Afro-Caribbean energy is ensconced in vocoder driven vocalese harmonies and Bachian mathmatical precision. Music like this, music that is hot and cold at once, has a special appeal to folks scoring films or driving along the Paciifc Coast Highway at dusk.

Chick Corea + Steve Gadd Band - Chinese Butterfly - (Concord)
(Appearing March 25th at Segrestrom Hall Costa Mesa with the Jazz @ Lincoln Center Orchestra)
Well here's a name known to your Aunt Betty. Pianist/synthmeister Corea who played with Miles Davis in the '60's, and is a founding father of jazz fusion joins with drummer Gadd, an original collaborator, and young lions guitarist Lionel Loueke, saxophonist Steve Wilson, bassist Carlitos Del Puerto, along with percussionist Luisito Quintero in order to meander down memory lane. This a pop jazz, smart pop jazz. On this two CD set, three tunes stand out as more substantive and enduring. They are "Serenity", featuring a vocalese harmony and Corea on acoustic piano, the title tune "Chinese Butterfly" which contains multiple time signatures and polyrythms and several stirring crescendos,and a tune named for Corea's most famous band,(a return to the Flora Purim/Airto Latin based feel that helped defined an era in jazz), "Return To Forever". This release, however, is more than just a nod to a glorious past, it is a mature exercise in retrospection.

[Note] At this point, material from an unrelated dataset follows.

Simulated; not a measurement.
{"formula": "LaNpBr6", "space_group": "P-6", "property": "refractive index and optical absorption", "method": {"name": "r²SCAN+rVV10 by independent particles, moved to HSE06's gap, without excitons, local fields, phonons or spin–orbit coupling", "program": "dft", "known_error": "We have no test on magnets, and in our tests on 54 other crystals with direct gaps over 1.2 eV, it missed the refractive index measured below the gap by 3% on average."}, "notes": ["Spin–orbit coupling, which is left out, splits a partly filled f shell, and may change the gap and this spectrum markedly.", "The onsets share the error of HSE06's gap. We have no test on such magnets, and in our tests on four magnetic dioxides of actinides HSE06 missed the measured gap by 0.3 eV on average.", "The remaining notes are on the crystal's structure and ground state.", "A partly filled 5f shell has several states in r²SCAN, and a calculation can end in one that is up to 0.1 eV per atom above the lowest, with another gap and another ranking of the magnetic orders.", "The ground state's moments on neptunium are the spins alone, without the orbital moments that spin–orbit coupling brings. The real moments on neptunium, and their order, may be quite different, or they may vanish.", "r²SCAN puts the filled 5f levels of neptunium too high and the empty ones too low, so the real gap may be much wider than r²SCAN's, as it was by 1.5 to 2 eV in our tests of three dioxides.", "With spin–orbit coupling a gap in r²SCAN+rVV10 is usually too narrow, so it needn't be nearer the real one than the gap without.", "r²SCAN+rVV10 can choose the wrong magnetic order, or give one to a crystal that really has none."], "caution": "Some of these results are doubtful; see the notes after them.", "structure": {"cell": {"a": 7.907, "c": 4.48}, "sites": [["La", "1a", 0, 0, 0], ["Np", "1d", "1/3", "2/3", 0.5], ["Br", "3j", 0.0538, 0.4224, 0], ["Br", "3k", 0.2847, 0.2509, 0.5]], "relaxed_in": "r²SCAN+rVV10", "starting_structure": "a calculated one from the Open Quantum Materials Database"}, "values": {"refractive_index_at_long_wavelengths": 1.95, "electronic_permittivity": 3.8, "refractive_index_at_589_nm": 1.99, "refractive_index_at_589_nm_by_polarisation": {"across c": 1.97, "along c": 2.02}, "birefringence_at_long_wavelengths": 0.042, "birefringence_at_589_nm": 0.046, "abbe_number": 38, "onset_of_direct_absorption_at_1_per_μm_eV": 3.86, "onset_above_band_gap_eV": 0.08, "onset_of_direct_absorption_at_10_per_μm_eV": 5.88, "direct_absorption_at_589_nm_per_μm": 0, "efficiency_of_an_ideal_solar_cell_0.5_μm_thick_by_direct_absorption_percent": 0.1}, "ground_state": {"method": "r²SCAN+rVV10", "program": "dft", "energy_above_hull_meV_per_atom": 27, "magnetic_order": "antiferromagnetic"}, "notes_on_the_results": {"notes": ["Every transition is moved up by 2.35 eV, which makes the least direct gap 3.85 eV, as in HSE06. The band gap in HSE06 is 3.77 eV, and without phonons nothing is absorbed between the two.", "The transition across r²SCAN+rVV10's least direct gap is forbidden or nearly so: its Kane energy 2|p|²/m is under 0.01 eV. No transition at that point up to 3.0 eV higher has a mean Kane energy of 1 eV.", "Some polarisation reaches 1 per μm at 3.85 eV, and each has done so by 4.23 eV. But they don't all reach it at once until 4.62 eV. By axis, it is first reached at 4.23 eV across c and 3.85 eV along c.", "Up to 11 eV, the mean ε₂, smoothed by 0.1 eV, has peaks of 0.17 at 4.9 eV and 7.2 at 9.4 eV.", "The shift exceeds the gap that it corrects, so the strength of the absorption near the edge is uncertain. Where that absorption is strong, the index is uncertain too, even at long wavelengths. In a magnet one shift for all transitions is crude, and those within an ion's own shell, which colour many such crystals, are missing. With Np, spin–orbit coupling could lower the edge by anything from almost nothing to about 1.2 eV, and no value from this spectrum is corrected for that. If p, d or f levels of Np form a band edge, spin–orbit coupling mixes them, which can brighten a weak or forbidden transition, though not one that parity forbids, and can shrink the spread between polarisations. r²SCAN+rVV10 misplaces the f levels of La and Np, so the transitions from or to them are unreliable."]}, "run_times": {"this_property": ["HSE06 single point with band energies, 2 runs (16 atoms, 16 k-points, bands at 7 k-points, spin-polarised): 18 to 24 min each on 16 vCPUs (Intel Xeon).", "PBEsol+U single point, 2 runs (16 atoms, 6 k-points, spin-polarised): 15 to 20 s each on 4 vCPUs (Intel Xeon).", "PBEsol+U search for the lowest filling of the orbitals (16 atoms, 6 k-points, spin-polarised, light settings): 2.6 min on 4 vCPUs (Intel Xeon).", "r²SCAN+rVV10 single point with independent-particle optics, 2 runs (16 atoms, 180 k-points, spin-polarised): 7.7 min (1 k-point for the optics, 74 empty bands) and 85 min (133 empty bands, k·p interpolation between the k-points) on 16 vCPUs (Intel Xeon).", "Together these used 36 vCPU-hours."]}}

Gwendolyn Dease (Paul Lansky: Composer) - Idle Fancies - (Bridge)
If you have read my reviews in the past, you may notice I have an extremely elastic definiton of jazz.
The tagline for my radio show is "Jazz is an attitude, not a catalog". Here Dease plays three compositions for Marimba by composer Paul Lanskyand some would call this "classical" music. However I posit that there is very little purity of genre in contemporary music, because musicians are not siloed and many i-pods seem to contain random mixes. Like mockingbirds, attentive composers snatch from whatever sounds good to them and spit it back out in their own accents.

Lansky's riffs and rills owe as much to synchopated rhythms and calculated elisons of modern jazz as they do the the classical canon. His 1998 composition "Three Moves", as an example, is imminently danceable and swinging. Dease plays gracefully, casually, and with just a hint of amusement.

Leslie Pintchik - You Eat My Food, You Drink My Wine, You Steal My Girl - (Pintch Hard)
Listening to pianist/composer Pintchik's tunes and performances is a lot like ordering those tiny Chinese snails from that joint with no name south of Houston Street in the '70's, adventurous on the surface but satisfying and addictive once you chow down. Her own tunes are full of vim and humor, but smart, smart, smart,
and her takes on the standards are intimate and personal, played as if they were written yesterday with no historical referents. Joining her are some superb musicians, saxophonist Steve (I'm on every great new record) Wilson, trumpeter Ron Horton, and her perfect underpinning, drummer Michael Sarin and the subtly amazing Scott Hardy on bass and guitar.